Equilibration of quantum many-body fast neutrino flavor oscillations

TL;DR

This paper investigates the complex flavor evolution of dense neutrino gases in astrophysical environments, showing evidence of quantum chaos, rapid entanglement, and thermodynamic equilibration driven by neutrino-neutrino interactions.

Contribution

It demonstrates that the neutrino flavor evolution in dense gases is non-integrable, exhibits quantum chaos, and can be described by a thermodynamic partition function, providing new insights into neutrino flavor dynamics.

Findings

Neutrino flavor evolution is non-integrable and exhibits quantum chaos.

Neutrinos rapidly entangle and reach flavor equilibrium.

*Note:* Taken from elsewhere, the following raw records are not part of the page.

Relaxed structures: I4/mmm In(101) on P6/mmm YGa2(10-11)

12 cells of In(101) on 5 of YGa2(10-11), with [13-1] along [10-1-2]; the film is strained by +4.4% and −4.7% in the plane and +0.8% along its normal. The learned potential PET-MAD placed the film on the substrate, for up to three pairs of terminations. DFT then relaxed up to 6 Å on each side of the interface, with the rest of the substrate held and the rest of the film rigid, and the same atoms of each slab alone.

The interface (Ga50In60Y25), relaxed in r2SCAN+rVV10:
135
Lattice="0 10.9363 0 -10.4095 5.4681 0 0 0 38.4" pbc="T T F"
Ga -6.256 3.343 6.907
Ga -2.092 3.343 6.907
Ga -8.338 8.811 6.907
Ga -4.174 8.811 6.907
Ga -0.01 8.811 6.907
Y -0.011 1.321 7.306
Y -6.256 6.789 7.306
Y -2.093 6.789 7.306
Y -8.338 12.257 7.306
Y -4.175 12.257 7.306
Ga -8.337 4.479 7.557
Ga -4.174 4.479 7.557
Ga -0.01 4.479 7.557
Ga -6.255 9.947 7.557
Ga -2.092 9.947 7.557
Ga -8.332 6.064 9.491
Ga -4.168 6.064 9.491
Ga -0.004 6.064 9.491
Ga -6.25 11.532 9.491
Ga -2.086 11.532 9.491
Y -6.246 3.807 9.993
Y -2.082 3.807 9.993
Y -8.328 9.275 9.993
Y -4.164 9.275 9.993
Y 0 9.275 9.993
Ga -0.004 1.442 10.418
Ga -6.25 6.91 10.418
Ga -2.086 6.91 10.418
Ga -8.332 12.378 10.418
Ga -4.168 12.378 10.418
Ga -4.164 3.05 12.208
Ga 0 3.05 12.208
Ga -6.246 8.518 12.208
Ga -2.082 8.518 12.208
Ga -8.328 13.986 12.208
Y -8.328 6.18 12.659
Y -4.164 6.18 12.659
Y 0 6.18 12.659
Y -6.246 11.649 12.659
Y -2.082 11.649 12.659
Ga -6.246 3.843 13.111
Ga -2.082 3.843 13.111
Ga -8.328 9.311 13.111
Ga -4.164 9.311 13.111
Ga 0 9.311 13.111
Ga -6.245 5.415 14.918
Ga -2.079 5.422 14.913
Ga -8.32 10.892 14.925
Ga -4.164 10.893 14.936
Ga -0.005 10.891 14.927
Y -4.165 3.105 15.421
Y -0.009 3.099 15.383
Y -6.246 8.561 15.351
Y -2.075 8.562 15.352
Y -8.314 14.037 15.389
Ga -8.323 6.246 15.79
Ga -4.161 6.236 15.787
Ga -10.408 11.698 15.802
Ga -6.247 11.725 15.834
Ga -2.082 11.728 15.832
Ga -8.333 7.819 17.637
Ga -4.161 7.819 17.617
Ga -10.398 13.303 17.611
Ga -2.097 2.373 17.693
Ga -6.237 13.31 17.684
Y -10.381 5.516 18.02
Y -6.232 5.513 17.977
Y -2.092 5.507 17.987
Y -8.347 10.986 18.04
Y -4.159 10.99 18.065
Ga -6.24 8.904 18.339
Ga -2.084 8.902 18.344
Ga -10.402 8.864 18.475
Ga -8.334 14.34 18.482
Ga -4.171 3.373 18.646
In -7.813 7.24 20.444
In -0.484 7.247 20.409
In -4.171 7.253 20.389
In -0.866 1.742 20.715
In -7.505 12.691 20.73
In -6.029 9.96 20.867
In -2.319 9.962 20.86
In -9.248 15.466 20.94
In -5.787 4.519 20.98
In -2.478 4.538 21.018
In -9.501 9.966 20.962
In -4.195 12.568 20.951
In -2.614 7.806 23.23
In -5.955 7.82 23.297
In -9.595 13.284 23.349
In -9.336 7.816 23.399
In -2.42 2.372 23.492
In -6.04 13.316 23.497
In -7.696 5.098 23.553
In -4.215 5.096 23.592
In -0.706 5.114 23.582
In -7.637 10.595 23.569
In -4.204 10.565 23.559
In -0.765 10.564 23.555
In -3.988 3.305 26.243
In -0.518 3.305 26.243
In -9.193 6.04 26.243
In -5.723 6.04 26.243
In -2.253 6.04 26.243
In -7.458 8.774 26.243
In -3.988 8.774 26.243
In -0.518 8.774 26.243
In -9.193 11.508 26.243
In -5.723 11.508 26.243
In -2.253 11.508 26.243
In -7.458 14.242 26.243
In -0.542 1.482 28.902
In -5.747 4.216 28.902
In -2.277 4.216 28.902
In -7.482 6.95 28.902
In -4.012 6.95 28.902
In -0.542 6.95 28.902
In -9.217 9.684 28.902
In -5.747 9.684 28.902
In -2.277 9.684 28.902
In -7.482 12.418 28.902
In -4.012 12.418 28.902
In -9.217 15.153 28.902
In -2.297 2.349 31.625
In -7.502 5.083 31.625
In -4.032 5.083 31.625
In -0.562 5.083 31.625
In -9.236 7.817 31.625
In -5.767 7.817 31.625
In -2.297 7.817 31.625
In -7.502 10.551 31.625
In -4.032 10.551 31.625
In -0.562 10.551 31.625
In -9.236 13.285 31.625
In -5.767 13.285 31.625

The strained slab of I4/mmm In(101) alone (In60), relaxed in r2SCAN+rVV10:
60
Lattice="0 10.9363 0 -10.4095 5.4681 0 0 0 24" pbc="T T F"
In -0.806 1.508 6.559
In -6.014 4.241 6.564
In -2.539 4.247 6.57
In -7.741 6.981 6.567
In -4.279 6.976 6.564
In -0.804 6.98 6.568
In -9.482 9.709 6.561
In -6.006 9.716 6.561
In -2.541 9.71 6.559
In -7.748 12.444 6.561
In -4.271 12.449 6.564
In -9.478 15.183 6.567
In -2.64 2.316 9.275
In -4.385 5.044 9.276
In -7.846 5.05 9.276
In -0.903 5.05 9.277
In -9.589 7.777 9.273
In -6.112 7.785 9.275
In -2.649 7.777 9.274
In -7.851 10.511 9.272
In -4.375 10.518 9.272
In -0.916 10.511 9.273
In -6.117 13.245 9.274
In -9.579 13.253 9.276
In -4.285 3.247 11.99
In -0.815 3.247 11.99
In -9.49 5.981 11.99
In -6.02 5.981 11.99
In -2.55 5.981 11.99
In -7.755 8.715 11.99
In -4.285 8.715 11.99
In -0.815 8.715 11.99
In -9.49 11.449 11.99
In -6.02 11.449 11.99
In -2.55 11.449 11.99
In -7.755 14.184 11.99
In -0.839 1.424 14.65
In -6.044 4.158 14.65
In -2.574 4.158 14.65
In -7.779 6.892 14.65
In -4.309 6.892 14.65
In -0.839 6.892 14.65
In -9.514 9.626 14.65
In -6.044 9.626 14.65
In -2.574 9.626 14.65
In -7.779 12.36 14.65
In -4.309 12.36 14.65
In -9.514 15.094 14.65
In -2.594 2.291 17.373
In -7.799 5.025 17.373
In -4.329 5.025 17.373
In -0.859 5.025 17.373
In -9.534 7.759 17.373
In -6.064 7.759 17.373
In -2.594 7.759 17.373
In -7.799 10.493 17.373
In -4.329 10.493 17.373
In -0.859 10.493 17.373
In -9.534 13.227 17.373
In -6.064 13.227 17.373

A thermodynamic model predicts average neutrino flavor content.

Abstract

Neutrino gases are expected to form in high density astrophysical environments, and accurately modeling their flavor evolution is critical to understanding such environments. In this work we study a simplified model of such a dense neutrino gas in the regime for which neutrino-neutrino coherent forward scattering is the dominant mechanism contributing to the flavor evolution. We show evidence that the generic potential induced by this effect is non-integrable and that the statistics of its energy level spaces are in good agreement with the Wigner surmise. We also find that individual neutrinos rapidly entangle with all of the others present which results in an equilibration of the flavor content of individual neutrinos. We show that the average neutrino flavor content can be predicted utilizing a thermodynamic partition function. A random phase approximation to the evolution gives a simple picture of this equilibration. In the case of neutrinos and antineutrinos, processes like $\nu_e {\bar{\nu}}_e \leftrightarrows \nu_\mu {\bar{\nu}_\mu} $ yield a rapid equilibrium satisfying $n( \nu_e) n({\bar \nu}_e) = n( \nu_\mu) n({\bar \nu}_\mu) = n( \nu_\tau) n({\bar \nu}_\tau)$ in addition to the standard lepton number conservation in regimes where off-diagonal vacuum oscillations are small compared to $\nu-\nu$ interactions.